Right here, I think, is a real key to this particular work, and to Kulik’s photo montages altogether. She began her career between 1965 and 1971 as an extremely innovative young sculptor at the Academy of Fine Arts in Warsaw with works (some utilizing her own body) that were not conceived as fixed entities but that instead were protean and adventurous, going through different stages, incarnations, and even identities, all of which she documented in photographs. There was also a pronounced sculptural aspect in many of KwieKulik’s experimental and conceptual works. Then came Kulik’s post-1987 career as a solo artist, making these black and white photo montages that seem so radically different from all her previous work.
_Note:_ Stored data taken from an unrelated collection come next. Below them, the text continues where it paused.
Estimates from a network trained on simulations for known or invented materials

ML-r²SCAN gives B3GeNa (Pa-3) (temperature: 300) an average LTC at room temperature excluding isotope scattering, from r2SCAN Boltzmann transport calculations of 6.0 W/mK.
ML-r2SCAN+rVV10 gives AgF5Te (Pnma) (at T = 300 K) a phonon thermal conductivity of the isotopically pure crystal of 0.70 W/mK.
ML-r2SCAN+rVV10 gives Br4IrORb (C2) (at T = 300 K) a phonon thermal conductivity of the isotopically pure crystal of 0.95 W/mK.
ML-r2SCAN+U predicts that NiTi(PO4)2 (P21/m) (at 300 K) has a phonon thermal conductivity of the isotopically pure crystal of 7.4 W/mK.
ML-r²SCAN gives H10K4Mg3 (Cmce) (at T = 300 K) a phonon thermal conductivity of the isotopically pure crystal of 2.92 W/mK.
ML-r²SCAN predicts that Bi3Hg2Li3Mg4S18Si3 (P-1) (at T = 300 K) has a phonon thermal conductivity of the isotopically pure crystal of 0.79 W/mK.
ML-r²SCAN predicts that AsLiZn (P63mc) has an average LTC at room temperature excluding isotope scattering, from r2SCAN Boltzmann transport calculations of 3.22 W/mK.
ML-r²SCAN predicts that Cs5AsP4Se12 (P42/m) has an average LTC at room temperature excluding isotope scattering, from r2SCAN Boltzmann transport calculations of 0.289 W/mK.
ML-r2SCAN+D4 predicts that Rb2YAlNi4Se9 (P212121) has an average LTC at room temperature excluding isotope scattering, from r2SCAN Boltzmann transport calculations of 0.74 W/mK.
ML-r2SCAN+rVV10 predicts that Si3SnTe4Se4 (Fdd2) (at 300 K) has a phonon thermal conductivity of the isotopically pure crystal of 0.50 W/mK.
ML-r²SCAN predicts that MgPTl (P21/m) (temperature: 300) has an average LTC at room temperature excluding isotope scattering, from r2SCAN Boltzmann transport calculations of 1.43 W/mK.
ML-r²SCAN predicts that AsI3O6Zn2 (R-3c) (temperature: 300) has an average LTC at room temperature excluding isotope scattering, from r2SCAN Boltzmann transport calculations of 1.42 W/mK.
ML-r2SCAN+rVV10 predicts that RbNaS (P4/nmm) has an average LTC at room temperature excluding isotope scattering, from r2SCAN Boltzmann transport calculations of 2.03 W/mK.
ML-r²SCAN gives O55P6Te4V4W6 (Pnma) an average LTC at room temperature excluding isotope scattering, from r2SCAN Boltzmann transport calculations of 1.47 W/mK.
ML-r2SCAN+rVV10 predicts that LiSr2BiSe (P21/m) (at 300 K) has a phonon thermal conductivity of the isotopically pure crystal of 1.82 W/mK.
ML-r2SCAN+rVV10 predicts that Ba3In2P4 (Pnnm) (at T = 300 K) has a phonon thermal conductivity of the isotopically pure crystal of 2.20 W/mK.
ML-r²SCAN predicts that FIn4Na5O16Si4 (I-4) (at T = 300 K) has a phonon thermal conductivity of the isotopically pure crystal of 2.00 W/mK.
ML-r²SCAN gives B32Be2MgN34Zr (Ima2) an average LTC at room temperature excluding isotope scattering, from r2SCAN Boltzmann transport calculations of 59 W/mK.
ML-r2SCAN+rVV10 gives CuLaS3 (P21) (at T = 300 K) a phonon thermal conductivity of the isotopically pure crystal of 2.40 W/mK.
ML-r²SCAN predicts that Li5O6Re (C2/m) (at T = 300 K) has a phonon thermal conductivity of the isotopically pure crystal of 3.7 W/mK.
ML-r²SCAN predicts that CaSiSr (Pnma) has an average LTC at room temperature excluding isotope scattering, from r2SCAN Boltzmann transport calculations of 2.55 W/mK.
ML-r²SCAN predicts that F2HfN2Ra2 (P21/c) (at T = 300 K) has a phonon thermal conductivity of the isotopically pure crystal of 1.84 W/mK.
ML-r2SCAN+rVV10 gives Li3NbS4 (P-43m) (at 300 K) a phonon thermal conductivity of the isotopically pure crystal of 2.20 W/mK.
ML-r²SCAN gives Al2GaO9Sc3 (Immm) (at T = 300 K) a phonon thermal conductivity of the isotopically pure crystal of 12.9 W/mK.
ML-r2SCAN+rVV10 predicts that Co2Fe2Fr2S7V (P21) (at T = 300 K) has a phonon thermal conductivity of the isotopically pure crystal of 1.28 W/mK.
ML-r²SCAN gives Al31InN32 (Fmm2) (temperature: 300) an average LTC at room temperature excluding isotope scattering, from r2SCAN Boltzmann transport calculations of 117 W/mK.
ML-r2SCAN+rVV10 predicts that HfS6Te2Zr3 (C2/m) has an average LTC at room temperature excluding isotope scattering, from r2SCAN Boltzmann transport calculations of 5.3 W/mK.
ML-r²SCAN predicts that Cu3Nb3MoRu4Ge4 (R3m) (temperature: 300) has an average LTC at room temperature excluding isotope scattering, from r2SCAN Boltzmann transport calculations of 9.2 W/mK.
ML-r²SCAN predicts that BGaMg2O5 (C2/c) (at T = 300 K) has a phonon thermal conductivity of the isotopically pure crystal of 10.2 W/mK.
ML-r²SCAN predicts that C14H19NO5 (Pc) has an average LTC at room temperature excluding isotope scattering, from r2SCAN Boltzmann transport calculations of 1.24 W/mK.
ML-r2SCAN+rVV10 gives Ba2GaPSn (P21/m) (at T = 300 K) a phonon thermal conductivity of the isotopically pure crystal of 2.03 W/mK.
ML-r2SCAN+rVV10 predicts that AsCl4P3Sr8 (R-3m) (at T = 300 K) has a phonon thermal conductivity of the isotopically pure crystal of 2.00 W/mK.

In fact, in my opinion, Kulik never stopped being a sculptor. Instead she started sculpting with images: sculpture transmuted into photographs and montage. She also, in a manner, started sculpting with the world and with history, in the form of images. All the teeming ideas, historical references, and connections between diverse objects and scenes are important in All the Missiles Are One Missile, but so too are really sculptural things like shape, texture, materiality, volume, density, surface and depth. Rigid objects like monuments, artillery shells and wooden poles abut soft objects like fabrics. Fabrics, in turn, appear in many different forms: the clothing on statues, drapery, the sash billowing from the loins of a naked man, flags. Passages of total density (a cluster of skulls, soldiers in rows, parading people) abut others much more spare and minimal (for instance Kulik or Libera standing alone). Part photo, part sculpture, part carpet, and part church, the medium-scrambling All the Missiles Are One Missile is an early 1990s tour de force, a highlight of Zofia Kulik’s impressive new body of work.